Racing the rain
There was a heavy rain warning for the Westland district, scheduled for 29 hours from 4pm on Thursday. A real incentive to ensure that we were in our accommodation before the rain started.
So we were up early and on the road by 7:30. There wasn't much to Kumara and we saw just the occasional dog walker as we left the town. We headed past the Kapitea and Kumara reservoirs which were tranquil and still in the morning light.
We met a group of four women on eBikes at the reststop at the Kawhake Intake. They were from Australia and doing a combination of four cycle trails - putting us to shame as we were only managing to do three. We enjoyed our coffee and slice for morning tea with views of the river below.
It was uphill to the Kawhaka Pass at 317metres. At the top, Simon tried taking a photo but the camera fell off the sign post. Fortunately, another cyclist arrived and was happy to help us out. He was part of a group of six on a mix of eBikes and pushbikes.
The trail then wound its way down and we passed a few signs to Cowboys Paradise - a place we had heard a lot about, apparently owned by a big Trump fan. There used to be accommodation and food available there, as well as pole dancing and hunting, but it looked very run down as we cycled past.
The four Australians had stopped there for a snack as it was deserted but then the owner returned and made it very clear that they were to stay on the main route and not wander off. Apparently the other group of cyclists got quite a telling off when we ran into them at our lunch stop.
We continued down more switchbacks to the Arahura River where we stopped for lunch at a newly made shelter with views to the mountains and along the river. There was a mist descending on the mountains, which encouraged us to move on fairly quickly.

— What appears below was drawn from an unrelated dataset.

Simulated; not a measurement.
{"formula": "Sr2YbSbO6", "space_group": "P2_1/c", "property": "lattice thermal conductivity", "of": {"temperature_K": 300}, "method": {"name": "the phonons' Boltzmann equation with three-phonon, four-phonon and isotope scattering but none by spins, and wave-like tunnelling between branches, on forces from r²SCAN", "program": "The DFT code, phono3py 4.13 and FourPhonon 1.3, with our own scripts for the force constants", "known_error": "In our test of r²SCAN near 300 K on 44 crystals that are bonded in three dimensions, it lay typically 13% above single crystals' measured values and 50% above polycrystals', and one in ten was off by a factor of 2. None of those was a metal or a magnet, or held hydrogen."}, "notes": ["The crystal is taken as perfectly ordered, and any mixing of its elements on one kind of site, as in a solid solution, would usually lower the conductivity, and greatly if their masses differ widely.", "The conductivity is a mean over directions, for the perfect lattice as it is at 0 K, whether or not that survives to this temperature.", "The force constants were fitted to the forces in 70 randomly displaced supercells, with Born charges found by perturbation theory with PBEsol+U, on the crystal as relaxed in that, with a U of 5.4 eV on Yb.", "The forces are those of the ferromagnetic state that was calculated, at 0 K. Heat that the spins carry is left out, and so is their scattering of phonons. That scattering would lower the lattice's part, above all where the spins are disordered. In our test at 300 K, MnF₂, MnO and MnTe, and NiO and Fe₂O₃ with a U, came out at 0.7 to 1.4 times their measured conductivities, but Cr₂O₃ at 3.4 times.", "The strongest bonds set the cubic forces' share, which says little of a loosely held atom.", "The carriers' medians are weighted by the heat that each mode carries, and that of the free path needn't be the product of the other two. These medians follow whichever modes still carry the heat, so more scattering can raise them.", "Branches are counted from the lowest at each wavevector.", "The phonons' mesh has 405 wavevectors, and a listed mode's share of the heat is that of all its equivalent wavevectors together. The modes nearest Γ also stand for the longer waves that the mesh misses, so their shares, and those of the lowest frequencies, depend on the mesh.", "Tunnelling between branches is in the conductivity, and is left out of the shares of the heat and of the medians.", "The heat capacity and the diffusivity too are the vibrations' alone.", "Wavevectors q are in the reciprocal axes of the conventional cell.", "The values leave out spin–orbit coupling.", "The remaining notes are on the crystal's structure and ground state.", "r²SCAN binds trivalent Yb too weakly, by about 0.6 eV for each Yb atom beyond its usual error, and divalent YbCl₂ by 0.4, in our tests against measurement. It also puts Yb's filled 4f levels too high, which narrows the gap of a compound of divalent Yb or closes it.", "Beside the open 4f shell of trivalent Ce, Eu or Yb, the gap in r²SCAN usually opens at the 4f levels, and was 4 to 8 times too narrow in our tests on five oxides.", "With spin–orbit coupling a gap in r²SCAN is usually too narrow, so it needn't be nearer the real one than the gap without.", "r²SCAN can choose the wrong magnetic order, or give one to a crystal that really has none."], "caution": "Some of these results are doubtful; see the notes after them.", "values": {"conductivity_W_per_m_K": 3.6, "conductivity_by_axis_W_per_m_K": {"a": 3.6, "b": 3.4, "c": 3.5}, "principal_conductivities_W_per_m_K": [3.4, 3.5, 3.8], "isotopically_pure_conductivity_W_per_m_K": 3.6, "conductivity_in_100_nm_grains_W_per_m_K": 2.6, "conductivity_by_axis_within_one_100_nm_grain_W_per_m_K": {"a": 2.6, "b": 2.5, "c": 2.5}, "frequency_below_which_heat_is_carried_in_100_nm_grains_cm-1": {"50%": 71, "90%": 189}, "percent_of_heat_by_the_lowest_three_branches_in_100_nm_grains": 57, "lattice_thermal_diffusivity_mm2_per_s": 1.5, "isochoric_heat_capacity_MJ_per_m3_K": 2.44, "heat_carriers": {"median_free_path_nm": 30, "median_speed_km_per_s": 2.9, "median_lifetime_ps": 10, "percent_of_heat_capacity_that_carries_half_the_heat": 0.49}, "frequency_below_which_heat_is_carried_cm-1": {"50%": 58, "90%": 159}, "percent_of_heat_by_frequency_cm-1": {"0 to 25": 5, "25 to 50": 39, "50 to 75": 21, "75 to 100": 8, "100 to 125": 4, "125 to 150": 9, "150 to 175": 4, "175 to 200": 2, "200 to 225": 1, "225 to 250": 0, "over 250": 5}, "percent_of_heat_by_branch": {"1": 23, "2": 20, "3": 26, "4": 1, "5": 3, "6": 0, "7 to 60": 26}, "modes_that_carry_the_most_heat": [{"branch": 3, "at": "q = (1/9, 0, 0)", "equivalent_wavevectors": 2, "frequency_cm-1": 46, "speed_km_per_s": 5.7, "lifetime_ps": 28, "percent_of_heat": 4.2}, {"branch": 3, "at": "q = (1/9, 0, −1/5)", "equivalent_wavevectors": 2, "frequency_cm-1": 44, "speed_km_per_s": 5.8, "lifetime_ps": 24, "percent_of_heat": 3.6}, {"branch": 3, "at": "q = (0, 1/9, 0)", "equivalent_wavevectors": 2, "frequency_cm-1": 36, "speed_km_per_s": 5.5, "lifetime_ps": 29, "percent_of_heat": 3.4}, {"branch": 3, "at": "q = (1/9, 1/9, −1/5)", "equivalent_wavevectors": 4, "frequency_cm-1": 58, "speed_km_per_s": 5.6, "lifetime_ps": 13, "percent_of_heat": 3.0}, {"branch": 3, "at": "q = (0, 1/9, 1/5)", "equivalent_wavevectors": 4, "frequency_cm-1": 61, "speed_km_per_s": 5.6, "lifetime_ps": 13, "percent_of_heat": 2.9}, {"branch": 3, "at": "q = (1/9, 1/9, 0)", "equivalent_wavevectors": 4, "frequency_cm-1": 61, "speed_km_per_s": 5.7, "lifetime_ps": 12, "percent_of_heat": 2.7}, {"branch": 3, "at": "q = (0, 0, 1/5)", "equivalent_wavevectors": 2, "frequency_cm-1": 50, "speed_km_per_s": 5.9, "lifetime_ps": 17, "percent_of_heat": 2.6}, {"branch": 1, "at": "q = (0, 1/9, 0)", "equivalent_wavevectors": 2, "frequency_cm-1": 21, "speed_km_per_s": 3.3, "lifetime_ps": 48, "percent_of_heat": 2.0}], "heat_capacity_weighted_anharmonic_linewidth_percent_of_frequency": 2.5, "cubic_forces_at_classical_thermal_displacements_percent_of_harmonic": 14, "four_phonon_percent_of_heat_carrying_phonons_scattering": 9, "tunnelling_percent_of_conductivity": 11}, "structure": {"cell": {"a": 5.793, "b": 5.814, "c": 10.016, "beta": 125.12}, "sites": [["Sr", "4e", 0.2572, 0.0294, 0.7505], ["Yb", "2a", 0, 0, 0], ["Sb", "2d", 0.5, 0, 0.5], ["O", "4e", 0.1911, 0.0179, 0.2631], ["O", "4e", 0.2668, 0.7055, 0.0365], ["O", "4e", 0.3372, 0.2285, 0.0396]], "relaxed_in": "r²SCAN", "starting_structure": "a calculated one from the Materials Project"}, "ground_state": {"method": "r²SCAN", "program": "dft", "energy_above_hull_meV_per_atom": 0, "magnetic_order": "ferromagnetic", "kind_of_order_is_decided_in_this_method": false}, "notes_on_the_results": {"notes": ["The direction of the lowest principal value lies along b.", "The conductivity would be 9% higher without four-phonon scattering, and unchanged in the relaxation-time approximation.", "Our own correction for the longest sound waves, which phono3py's mesh samples poorly, gives 16% of the conductivity.", "The grains' walls are taken to scatter every phonon. The conductivity in grains includes 0.38 W/(m K) of tunnelling, which was calculated again with the walls' scattering added to the modes' widths. The values by axis within one grain include tunnelling.", "Tunnelling isn't calculated again for the mean values without four-phonon scattering and with one isotope of each element, but is held at 0.38 W/(m K).", "By the fitted force constants, the lowest optical mode at Γ is 89 cm⁻¹, with 45% of its kinetic energy on Sr, 33% on Yb, 11% on O and 11% on Sb; and the lowest mode of the waves that double the cell, at q = (0, 0, 1/2), is 60 cm⁻¹, with 36% of its kinetic energy on Sr, 33% on Yb, 16% on Sb and 15% on O. A mode can be low because its atoms are heavy, so these shares needn't show which atom is held most loosely.", "The fitted force constants give no imaginary phonon.", "Its stability wasn't tested further by a spectrum from frozen waves.", "The remaining notes are on the crystal's structure and ground state.", "Learned potentials relaxed some other structures of this formula and put them higher, and DFT didn't calculate them, so one may still be lower.", "The magnetic order is undecided, since the lowest states are too close to rank with confidence."]}, "run_times": {"this_property": ["Drawing of randomly displaced supercells: 2 s on 4 vCPUs (AMD EPYC).", "r²SCAN single point, 74 runs (spin-polarised): from 34 s (60 atoms, 2×2×2 k-mesh) to 3.1 min (100 atoms, 12 k-points) on 16 vCPUs (AMD EPYC), summing to 1.9 h.", "PBEsol+U single point, 4 runs (20 atoms, spin-polarised): from 21 s (24 k-points, light settings) to 1.9 min (36 k-points) on 4 vCPUs (AMD EPYC), summing to 3.1 min.", "PBEsol+U single point, 2 runs (20 atoms, spin-polarised): 45 s (150 k-points) and 50 s (36 k-points) on 16 vCPUs (AMD EPYC).", "PBEsol+U search for the lowest filling of the orbitals, 2 runs (20 atoms, 8 k-points, spin-polarised, light settings): 14 s to 3.2 min each on 4 vCPUs (AMD EPYC).", "PBEsol+U relaxation (20 atoms, 36 k-points, spin-polarised, 6 steps): 76 s on 16 vCPUs (AMD EPYC).", "PBEsol+U single point with band energies, 2 runs (20 atoms, 150 k-points, spin-polarised): 38 s (bands at 36 k-points) and 47 s (bands at 97 k-points) on 16 vCPUs (AMD EPYC).", "PBEsol+U DFPT permittivity and Born charges with their ground state (20 atoms, 60 k-points, 144-point k-mesh for the field's response in a reduced basis, spin-polarised): 6.1 min on 16 vCPUs (AMD EPYC).", "phono3py and FourPhonon, phonon Boltzmann transport with three-phonon scattering and randomly sampled four-phonon processes, after a fit of force constants to given forces (20 atoms, 405 three-phonon q-points): 6.8 min on 16 vCPUs (AMD EPYC).", "Together these used 35 vCPU-hours."]}}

We picked up the Milltown Road and encountered a steep climb up Pyramid Hill. Fortunately, the gravel was compact and riding was manageable. We enjoyed the downhill soon reaching Lake Kaniere. It was drizzling and the lake was shrouded in mist. We were sure that the rain had started early.
Past the lake, the trail left the road to follow the Lake Kaniere water race through the forest. The rain stopped and it looked like the sun might even come out, so we were able to shed our rain gear. As I turned onto the road to Hokitika, there was an old man outside his property who warned me to stop as there was a big truck coming. Wise advice as it trundled past me on the narrow road.
On arrival in Hokitika we cycled down to the river mouth and the sea with views of the beach covered in driftwood. The weather was still fine though we were losing the view of the mountains as the cloud descended. We picked up dinner supplies and headed to our accommodation, My Place, which we agreed was our nicest accommodation yet.
With heavy rain forecast for tomorrow, it's good to know that we will have a car for the next few days.